YOUR TASK:
In the profile of Five Below, what were the company's 2025 U.S. retail sales?

TEXT PROVIDED:

Five Below: How Two Bankrupt Founders Built a $5 Empire
Five Below ranks #89 on NRF's Top 100 Retailers with $4.76B in sales. Its founders had already gone bankrupt twice before betting on stuff under $5.

Part of Retailer Playbooks — history-first profiles of every company on the NRF Top 100 Retailers list.
Five Below sits at #89 on NRF's Top 100 Retailers 2026 list, the National Retail Federation's annual ranking of U.S. retailers by sales, with $4.76 billion in 2025 U.S. retail sales. That number is easy to read as an overnight success story about cheap candy and phone cases. It isn't. Five Below exists because two Philadelphia retailers had already failed at the thing everyone told them was the smart version of this business, and built the opposite of it instead.

DATASET CONTENT:
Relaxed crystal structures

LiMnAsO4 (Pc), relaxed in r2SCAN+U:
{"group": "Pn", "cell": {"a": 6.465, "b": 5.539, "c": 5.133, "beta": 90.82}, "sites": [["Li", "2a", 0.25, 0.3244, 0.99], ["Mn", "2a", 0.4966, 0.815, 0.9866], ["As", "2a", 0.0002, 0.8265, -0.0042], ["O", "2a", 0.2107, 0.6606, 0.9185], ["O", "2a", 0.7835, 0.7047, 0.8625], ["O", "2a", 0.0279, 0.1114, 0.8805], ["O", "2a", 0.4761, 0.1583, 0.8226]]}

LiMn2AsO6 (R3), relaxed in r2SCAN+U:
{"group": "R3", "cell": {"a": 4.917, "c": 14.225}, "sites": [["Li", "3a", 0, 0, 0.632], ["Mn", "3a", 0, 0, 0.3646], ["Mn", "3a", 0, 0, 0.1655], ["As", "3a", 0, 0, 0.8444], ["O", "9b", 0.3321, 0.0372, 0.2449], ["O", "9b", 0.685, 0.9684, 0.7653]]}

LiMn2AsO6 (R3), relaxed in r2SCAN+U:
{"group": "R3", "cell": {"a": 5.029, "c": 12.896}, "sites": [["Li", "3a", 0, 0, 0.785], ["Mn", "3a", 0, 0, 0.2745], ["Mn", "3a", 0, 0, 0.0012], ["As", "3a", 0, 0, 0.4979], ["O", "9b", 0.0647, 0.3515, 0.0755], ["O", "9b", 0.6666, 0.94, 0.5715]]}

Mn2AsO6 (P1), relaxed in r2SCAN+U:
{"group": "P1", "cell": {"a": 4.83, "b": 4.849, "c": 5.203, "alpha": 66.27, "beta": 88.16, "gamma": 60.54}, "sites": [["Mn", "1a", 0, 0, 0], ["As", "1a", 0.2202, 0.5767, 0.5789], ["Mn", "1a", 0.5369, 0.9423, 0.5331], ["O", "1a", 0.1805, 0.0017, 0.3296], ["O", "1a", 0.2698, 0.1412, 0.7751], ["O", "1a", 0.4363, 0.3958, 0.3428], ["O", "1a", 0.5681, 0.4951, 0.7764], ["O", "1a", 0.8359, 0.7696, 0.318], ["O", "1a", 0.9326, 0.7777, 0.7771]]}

FINISHED EXERCISE:
$4.76 billion